Words are Hard to Find
On Writer's Block
Novelist Carlos Fuentes says that writing is a “struggle against silence.” If that is true then things have been very quiet for me lately. It’s been almost too quiet.
Writer’s block, at its core, is a multifaceted anxiety disorder of sorts that inhibits productivity. It stems in part for a desire to produce words so good that they blister reader’s brains with brilliance. The other part of writer’s block is when the scribe stares down the blank page and loses, intimidated by the unknown.
Further inherent in writer’s block is an abject fear of failure. The writer fears that their investment of energy might not be accepted in an appropriate manner.
Actor–writer Steven Fry considers that an inability to concentrate is also at the core of writer’s block. He makes a very salient point. Still, it is nice to jump around a bit and let the brain air itself out, don’t you think?
Wait: What did Fry say? Just kidding. I just wanted to see if you were concentrating.
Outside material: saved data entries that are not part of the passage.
{"formula": "Ba₃O₈W₃", "sg": "Cmmm, No. 65", "case": "neutral O vacancy, O-rich conditions", "xc": "ML-DFT (r2SCAN)", "defect formation enthalpy ΔHf [eV]": 5.47}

Learned estimates of DFT results for possibly hypothetical materials.

Calculations on Sr5PbO6 (C2/m, No. 12) with ML-r2SCAN meta-GGA yield an electron polaron mass of 1.6 m_0.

# Machine-learning estimates for materials that may not exist (not first-principles results)

We ran ML-r²SCAN on amorphous Sn47Co38Ag15 oxide (remark: a learned potential made the glass) and found that its static relative permittivity εr is 15.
# Learned estimates of DFT results for materials that may not exist

[ML-r2SCAN+rVV10] Sn0.91Ga0.09O1.42N0.36 glass (remark: a learned potential made the glass): cation coordination number (mean) = 5.55
[ML-r2SCAN+rVV10] B2O3-PbO-TiO2 glass (32.5 mol% B2O3 and 31.8 mol% TiO2, balance PbO) (remark: a learned potential made the glass): cation coordination number (mean) = 4.51
[ML-r2SCAN+rVV10] B0.83Al0.17O0.6N0.6 glass (remark: a learned potential made the glass): cation coordination number (mean) = 3.41
[ML-r2SCAN+rVV10] Al2O3-HfO2-ZrO2 glass (35.1 mol% HfO2 and 29.7 mol% ZrO2, balance Al2O3) (remark: a learned potential made the glass): cation coordination number (mean) = 5.51
[ML-r2SCAN+rVV10] amorphous Te50Zn42Al8 oxide (remark: a learned potential made the glass): cation coordination number (mean) = 4.19
[ML-r2SCAN+rVV10] amorphous La52Nb29Fe19 oxide (remark: a learned potential made the glass): cation coordination number (mean) = 6.38
[ML-r2SCAN+rVV10] Si0.38Al0.24La0.2B0.18O1.19N0.33 glass (remark: a learned potential made the glass): cation coordination number (mean) = 4.50
[ML-r2SCAN+rVV10] Al2O3-SiO2-ZrO2-Y2O3 glass (31.2 mol% Al2O3, 25.5 mol% ZrO2 and 10.6 mol% Y2O3, balance SiO2) (remark: a learned potential made the glass): cation coordination number (mean) = 5.02
[ML-r2SCAN+rVV10] amorphous Zn82Sn12In6 oxide (remark: a learned potential made the glass): cation coordination number (mean) = 4.46
[ML-r2SCAN+rVV10] Ta2O5-WO3 glass (36.1 mol% WO3, balance Ta2O5) (remark: a learned potential made the glass): cation coordination number (mean) = 5.49
[ML-r2SCAN+rVV10] Hf0.57Mg0.43O1.28N0.19 glass (remark: a learned potential made the glass): cation coordination number (mean) = 5.54
[ML-r2SCAN+rVV10] B2O3-GeO2-SiO2 glass (26.6 mol% B2O3 and 24.1 mol% SiO2, balance GeO2) (remark: a learned potential made the glass): cation coordination number (mean) = 3.58
[ML-r2SCAN+rVV10] amorphous Ta47Bi44Ti9 oxide (remark: a learned potential made the glass): cation coordination number (mean) = 5.71
[ML-r2SCAN+rVV10] amorphous Hf82Al12Mg6 oxynitride with 15% N (remark: a learned potential made the glass): cation coordination number (mean) = 5.96
[ML-r2SCAN+rVV10] amorphous Si53Au32Ca15 oxide (remark: a learned potential made the glass): cation coordination number (mean) = 4.56
[ML-r2SCAN+rVV10] Si0.58Al0.42O0.95N0.56 glass (remark: a learned potential made the glass): cation coordination number (mean) = 4.13
[ML-r2SCAN+rVV10] amorphous Sn50W27Ge23 oxide (remark: a learned potential made the glass): cation coordination number (mean) = 5.25
[ML-r2SCAN+rVV10] Si0.56Ca0.44O0.85N0.48 glass (remark: a learned potential made the glass): cation coordination number (mean) = 4.92
[ML-r2SCAN+rVV10] P2O5-WO3 glass (36.1 mol% WO3, balance P2O5) (remark: a learned potential made the glass): cation coordination number (mean) = 4.45
[ML-r2SCAN+rVV10] Al0.87Si0.13O0.63N0.63 glass (remark: a learned potential made the glass): cation coordination number (mean) = 4.22
[ML-r2SCAN+rVV10] amorphous Zr59Hf28Al13 oxide (remark: a learned potential made the glass): cation coordination number (mean) = 6.28
[ML-r2SCAN+rVV10] Si0.93Ti0.07O0.17N1.22 glass (remark: a learned potential made the glass): cation coordination number (mean) = 4.11
[ML-r2SCAN+rVV10] amorphous Al48Mg23La22Hf7 oxynitride with 36% N (remark: a learned potential made the glass): cation coordination number (mean) = 4.79
[ML-r2SCAN+rVV10] ZrO2-Ta2O5-TiO2 glass (22 mol% Ta2O5 and 17.1 mol% TiO2, balance ZrO2) (remark: a learned potential made the glass): cation coordination number (mean) = 6.16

Estimates, from a fitted model

Gd₂ZnO₄? ML-estimated modulus of rigidity is 51 gigapascals.
Eu₂MgSn₂O₇ (P4̄2₁m, no. 113)? ML-estimated c lattice parameter is 5.9 ångströms.
La₂Li₀.₆Te₀.₄O₄? ML-estimated elastic constant C12 is 56 gigapascals.
Yb₁.₆₁Sc₀.₃₉Si₂O₇? ML-estimated thermal conductivity k is 0.0484 W/(cm K).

Crystal  Theory  Remark  Shift in threshold voltage [V]
amorphous SiO2/HfO2 stack with an oxide layer whose cations are 75% actinium and 25% technetium  ML-DFT (r2SCAN)  a learned potential made the glass; this method failed a lab check; the HfO2 is largely crystalline  -0.553
amorphous SiO2/HfO2 stack with an oxide layer whose cations are 50% lead and 50% radium  ML-DFT (r2SCAN)  a learned potential made the glass; this method failed a lab check; the HfO2 is largely crystalline  -1.234
amorphous SiO2/HfO2 stack with an oxide layer whose cations are 75% molybdenum and 25% yttrium  ML-DFT (r2SCAN)  a learned potential made the glass; this method failed a lab check; the HfO2 is largely crystalline  -0.256
amorphous SiO2/HfO2 stack with an oxide layer whose cations are 75% vanadium and 25% boron  ML-DFT (r2SCAN)  a learned potential made the glass; this method failed a lab check; the HfO2 is largely crystalline  -0.206
amorphous SiO2/HfO2 stack with an oxide layer whose cations are 50% aluminum and 50% boron  ML-DFT (r2SCAN)  a learned potential made the glass; this method failed a lab check; the HfO2 is largely crystalline  0.027
amorphous SiO2/HfO2 with an oxide layer of 75% Al and 25% Mg  ML-DFT (r2SCAN)  a learned potential made the glass; this method failed a lab check; the HfO2 is largely crystalline  0.013
amorphous SiO2/HfO2 with an oxide layer of 50% Ce and 50% Ti  ML-DFT (r2SCAN)  a learned potential made the glass; this method failed a lab check; the HfO2 is largely crystalline  -0.388
amorphous SiO2/HfO2 with an oxide layer of 75% Yb and 25% Sc  ML-DFT (r2SCAN)  a learned potential made the glass; this method failed a lab check; the HfO2 is largely crystalline  -0.225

Machine-learning estimates for materials that may not exist:

Q: What does ML-PBEsol give for Co2BC (No. 38)?
A: The resistivity at 300 K is 26.1 μΩ cm.

Q: What does ML-r2SCAN give for non-crystalline Zr54S20B13Ni13 (remark: a learned potential made the glass)?
A: The density is 6.21 g/cm³.

Task: estimate the ML-r²SCAN+rVV10 result for single-layer MoSe2 contacted by Nb2CS2.
Answer: unrelaxed work of separation 0.37 J/m²

Q: What does ML-r2SCAN give for the (011) surface of Fe2Co3 (Cmce)?
A: The work function is 4.38 eV.

Q: What does ML-r²SCAN+rVV10 give for CoF2(100) with a Rb2S(111) overlayer (remark: this method failed a lab check)?
A: The work of separation is 0.26 J/m².

Q: What does ML-r2SCAN give for non-crystalline Se60As28Si7S5 (remark: a learned potential made the glass)?
A: The static dielectric constant is 9.2.

Task: estimate the ML-r²SCAN+rVV10 result for Pm-3m Ni3Ge(111) on Fm-3m CaF2(111) (remark: this method failed a lab check).
Answer: work of separation 0.48 J/m²

Task: estimate the ML-r2SCAN result for RuSe2 (ruthenium diselenide) (No. 221).
Answer: hole mass 1.04 m_e

Q: What does ML-r²SCAN+rVV10 give for I41/amd LuVO4(110) on P6/mmm TaB2(0001) (remark: this method failed a lab check)?
A: The work of separation is 2.71 J/m².

Task: estimate the ML-r²SCAN+rVV10 result for single-layer PtS2 contacted by Ag(111).
Answer: unrelaxed work of separation 0.89 J/m²

Q: What does ML-r2SCAN give for a dilute Zn solute in Mn (I-43m)?
A: The heat of solution from its element is -0.31 eV.

Task: estimate the ML-HSE06 result for MgGaO3 (No. 63).
Answer: electronic permittivity 3.65

Q: What does ML-r²SCAN with HSE06 band edges give for Lu5Si3 on Si(001), with segregated Ba (remark: this method failed a lab check)?
A: The electron barrier is 0.19 eV.

Q: What does ML-r²SCAN+rVV10 with HSE06 band edges give for SrCO3(100) with a triclinic HfZrO4(101) [baddeleyite (-101)] overlayer?
A: The valence offset (film less substrate) is 0.44 eV.

Task: estimate the ML-r²SCAN+rVV10 result for Im-3m Ra(111) on P3121 GaPO4(0001) (remark: this method failed a lab check).
Answer: work of separation 3.11 J/m²

Task: estimate the ML-r²SCAN+rVV10 result for TaMnSe4 (No. 10).
Answer: estimated band gap 0.00 eV

Task: estimate the ML model of a dielectric-dependent hybrid + spin-orbit coupling result for the AgNbO3/CaHf0.5Ti0.5O3 heterojunction, (001) orientation, at the in-plane lattice constant of Sr0.5Pb0.5HfO3 (remark: this method failed a lab check).
Answer: electron barrier from the first layer into the second 1.37 eV

Task: estimate the ML-HSE06 + spin-orbit coupling result for ZnSe0.75Te0.25/Si0.6875Ge0.1875Sn0.125 on Si0.09375Ge0.90625(001) (remark: this method failed a lab check).
Answer: electron barrier from the first layer into the second -0.30 eV

Q: What does ML-r²SCAN+rVV10 give for La2SiP (No. 63)?
A: The shear modulus is 40.6 GPa.

Q: What does ML-r²SCAN+U give for AgFeB2O6 (No. 148)?
A: The shear modulus is 73 GPa.

Task: estimate the ML-r2SCAN result for a (01-12) slab of SnP2O7 (tin(IV) pyrophosphate) (No. 148).
Answer: ionization potential 8.72 eV

Task: estimate the ML-r²SCAN with HSE06 band edges result for Ga incorporated on the Cu sublattice in ScCuSrSe3 (No. 11) (remark: further charges may be stable).
Answer: transition level above valence band (+1/0) 0.96 eV

Task: estimate the ML-r²SCAN+D3 result for non-crystalline Se58S20Sb13As9 (remark: a learned potential made the glass).
Answer: formation energy -0.01 eV/atom

Task: estimate the ML-RPBE result for a (001) slab of CaSiS3 (No. 2).
Answer: adsorption energy of OH by RPBE 1.17 eV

{"compound": "YNi2SbO6", "space_group": "R3, #146", "method": "ML-r2SCAN+U", "remark": "without LO-TO splitting", "top optical phonon [cm-1]": 685}
{"compound": "Zn2Pb3O8", "space_group": "P63mc, #186", "method": "ML-DFT (r2SCAN)", "remark": "without LO-TO splitting", "top optical phonon [cm-1]": 600}
{"compound": "Cd2AsPO7", "space_group": "C2/m", "method": "ML-PBE0", "remark": "without LO-TO splitting", "top optical phonon [cm-1]": 1093}
{"compound": "VAs3F20", "space_group": "Pnma, #62", "method": "ML-r2SCAN+rVV10", "remark": "without LO-TO splitting", "top optical phonon [cm-1]": 864}
{"compound": "Mg2BeSe3", "space_group": "Cc, #9", "method": "ML-r2SCANh", "remark": "without LO-TO splitting", "top optical phonon [cm-1]": 447}
{"compound": "BaMgCdTe3", "space_group": "Pmn21", "method": "ML-DFT (r2SCAN)", "remark": "without LO-TO splitting", "top optical phonon [cm-1]": 264}
{"compound": "BaZn2HgSe4", "space_group": "I-42d, #122", "method": "ML-DFT (r2SCAN)", "remark": "without LO-TO splitting", "top optical phonon [cm-1]": 223}
{"compound": "BaDy2MnO5", "space_group": "Pnma, #62", "method": "ML-r2SCAN+U+rVV10", "remark": "without LO-TO splitting", "top optical phonon [cm-1]": 612}
{"compound": "PbThI6", "space_group": "P-31c, #163", "method": "ML-r2SCAN+rVV10", "remark": "without LO-TO splitting", "top optical phonon [cm-1]": 152}
{"compound": "potassium metagallate", "space_group": "R-3m, #166", "method": "ML-r2SCAN+rVV10", "remark": "without LO-TO splitting", "top optical phonon [cm-1]": 595}
{"compound": "Pr3ONSe2", "space_group": "C2/m", "method": "ML-DFT (r2SCAN)", "remark": "without LO-TO splitting", "top optical phonon [cm-1]": 575}
{"compound": "Ba4Ir3O10", "space_group": "Cmce", "method": "ML-DFT (r2SCAN)", "remark": "without LO-TO splitting", "top optical phonon [cm-1]": 712}
{"compound": "U2Cu2In", "space_group": "Cmmm, #65", "method": "ML-DFT (r2SCAN)", "remark": "without LO-TO splitting", "top optical phonon [cm-1]": 191}
{"compound": "Ra2ScAmO6", "space_group": "Fm-3m, #225", "method": "ML-DFT (r2SCAN)", "remark": "without LO-TO splitting", "top optical phonon [cm-1]": 668}
{"compound": "BaSrAgBi", "space_group": "F-43m, #216", "method": "ML-r2SCAN+rVV10", "remark": "without LO-TO splitting", "top optical phonon [cm-1]": 105}
{"compound": "PbVF3", "space_group": "P4mm", "method": "ML-r2SCAN+U", "remark": "without LO-TO splitting", "top optical phonon [cm-1]": 415}
{"compound": "barium pentatitanate", "space_group": "P2/c, #13", "method": "ML-DFT (r2SCAN)", "remark": "without LO-TO splitting", "top optical phonon [cm-1]": 869}
{"compound": "GeNbTe3", "space_group": "P3m1", "method": "ML-r2SCAN+rVV10", "remark": "without LO-TO splitting", "top optical phonon [cm-1]": 277}
{"compound": "La4Pd7Au", "space_group": "P-1", "method": "ML-DFT (r2SCAN)", "remark": "without LO-TO splitting", "top optical phonon [cm-1]": 177}
{"compound": "Fe3Ge2", "space_group": "Pnma, #62", "method": "ML-DFT (r2SCAN)", "remark": "without LO-TO splitting", "top optical phonon [cm-1]": 316}
{"compound": "La4W3N10", "space_group": "I4/mmm", "method": "ML-DFT (r2SCAN)", "remark": "without LO-TO splitting", "top optical phonon [cm-1]": 873}
{"compound": "SrZrF6", "space_group": "P21/c", "method": "ML-DFT (r2SCAN)", "remark": "without LO-TO splitting", "top optical phonon [cm-1]": 596}
{"compound": "Ba2Ta2O7", "space_group": "P1, #1", "method": "ML-DFT (r2SCAN)", "remark": "without LO-TO splitting", "top optical phonon [cm-1]": 878}
{"compound": "Ba8Bi5F", "space_group": "P222, #16", "method": "ML-DFT (r2SCAN)", "remark": "without LO-TO splitting", "top optical phonon [cm-1]": 172}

# Predictions of a model fitted to DFT (not first-principles results)

Formula & Method & Remark & Static relative permittivity ε$_r$ \\
\hline
amorphous Fe66Hf34 oxynitride with 10% N & ML-r2SCAN & a learned potential made the glass & 17.8 \\
amorphous Hf72Si23La5 oxide & ML-r2SCAN & a learned potential made the glass & 14.9 \\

Estimates, from a fitted model

ML-estimated atomic volume Ω [Å³]
YbZn13, 15.87
Sr6Nd2Ti4O17, 13.55
KHoV4O12, 14.77
TmMo2CP2, 14.47
Ti3Rh2, 15.20
tetragonal SbCl4F (I-4), 28.7
thallium tantalum selenide, 30.4
terbium(III) hydride, 9.78
EuAgSe2, 24.4
Na4Ta2O7, 13.29
Sb3O7F, 11.90
CuAg2GeSe4, 23.7
CdH4W4(NBr)2, 15.04
VOs2, 14.01
WHg, 17.98
CaYCoS3, 20.7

Screenwriter-novelist (sometimes the other way around), and all-around regular guy William Goldman believes that the easiest thing in the world is to “not write.” Playing devil’s advocate, I guess he thinks the hardest thing in the world is to write.
If so, then I am highly inclined to agree.
Where I seem to confuse myself is that I engage in two kinds of writing. First is the writing to put food on the table. The other type is predominantly fiction writing that resulted short fiction, literary journalism style pieces, a couple of plays and screenplays that occasionally puts food on the table. Both processes are for me quite different even though the end result is the same-to get words.
The first kind of writing actually comes easy for me. I was trained as a journalist and somehow learned to write, stream of consciousness style, as I was putting the story together. What my notes would look like were disconnected pieces of a puzzle that I would later come back and reconnect. I always made sure a good story was chock full of facts.
The other style involved fiction writing. It has been rather challenging but quite rewarding. It also has its drawbacks. Somehow in my mind I have an unusually high sensitivity to rejection. This sensitivity inhibits me subconsciously in that I don’t write because I don’t want to deal with rejection. What this rejection could be varies.
It is clearly something I must get over because if I can somehow merge the two styles of writing, there might be any stopping me. I don’t mean in becoming successful, I mean becoming highly-productive. I need words and I need them now.
When I started as a reporter post-graduate school, it was in the newsroom of a news-talk formatted radio station. There were deadlines every quarter hour.
The pace was brutal and unrelenting. I learned how to deal with it by becoming a machine. In fact, some people called me a machine. Words at will: you want a political story? Boom. Here you go. You want a murder story? Take this.
For some reason, I have trouble approaching my more creative endeavors the same way.
Wallace Stevens, in his poem The Emperor of Ice-Cream, wrote “let be be the finale of seem.” It is a sentiment that I like because I often “seem” but I am never in a state of “be.”
It’s far better to be a writer than to seem to be a writer.
Enough with the lip service, I am off to do something about it. It is difficult to pay lip service to results.
What do you do to break through writer’s block?